[TEXT PASSAGE — start]

How to generate a GUID with a custom alphabet, that behaves similar to an MD5 hash (in JavaScript)?

Question

I am wondering how to generate a GUID given an input string, such that the same input string results in the same GUID (sort of like an MD5 hash). The problem with MD5 hashes is they just guarantee low collision rate, rather than uniqueness. Instead I would like something like this:

guid('v1.0.0') == 1231231231123123123112312312311231231231
guid('v1.0.1') == 6154716581615471658161547165816154716581
guid('v1.0.2') == 1883939319188393931918839393191883939319

How would you go about implementing this sort of thing (ideally in JavaScript)? Is it even possible to do? I am not sure where to start. Things like the uuid module don't take a seed string, and they don't let you use a custom format/alphabet.

I am not looking for the canonical UUID format, but rather a GUID, ideally one made up of just integers.

[TEXT PASSAGE — finish]

According to the forum question on generating a GUID from an input string, what do MD5 hashes guarantee rather than uniqueness?

[DATA EXCERPT — start]

of changing the contact, and on the other eleven it was 0.30 eV off, against 0.58 eV for predicting none, with barriers that were 0.16 eV too low on average, and nearly 0.4 eV on ZnS, ZnTe and CdTe. The difference between two contacts on one III–V crystal was worse than predicting none, and so was that between two nitrides or other such compounds on Si or Ge. On Ge, counting a later comparison, six of the seven contacts that were calculated under 0.35 eV measure 0.49 to 0.60. The ordered alloys, InAs, GaSb, AlSb, AlP, BP, BAs, BeTe, CdSe, the polar faces of CdS, compound contacts on any of these but Si and Ge, hole barriers, interface energies and the effect of changing the face are unchecked.", "properties": {"electron barrier": {"bar": "missed, with an error in a change of 0.42 eV, against a bar of 0.40 and 1.50 for predicting no change, once two partly finished cases are counted", "least_change_taken_as_resolved": "0.45 eV"}}, "failed": {"a barrier's change between two contacts on one III–V crystal": "an error in a change of 0.22 eV, against a bar of 0.40 and 0.17 for predicting no change", "a barrier's change between two nitrides or other such compounds on Si or Ge": "an error in a change of 0.36 eV, against a bar of 0.40 and 0.26 for predicting no change"}}, "notes": ["arsenic's chemical potential is against its layers as r²SCAN relaxed them, which lie much further apart than in grey arsenic", "every interface is clean and at 0 K; the search lets the outer 3 to 4 Å of each crystal mix, which for a reactive metal can take up most or all of the contact, as that may be only 11 Å thick", "the search is short and can miss the lowest arrangement, and the barriers have no image lowering or band bending", "the k-mesh is shifted to leave out the zone's centre, so states at a band's very edge aren't sampled; a negative barrier means that the Fermi level lies in the band, and its size is rough", "VASP supplied the band edges' small steps from the k-mesh to the true extrema, and the spin–orbit shift"], "caution": "Some of these results are doubtful; see the notes after them.", "electron_barrier_eV": 0.62, "hole_barrier_eV": 0.61, "hse06_band_gap_eV": 1.23, "interface_energy_J_per_m2": -0.62, "interface_energy_with_no_reservoir_J_per_m2":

[DATA EXCERPT — finish]

> _RESPONSE TO THE TASK_:
A low collision rate.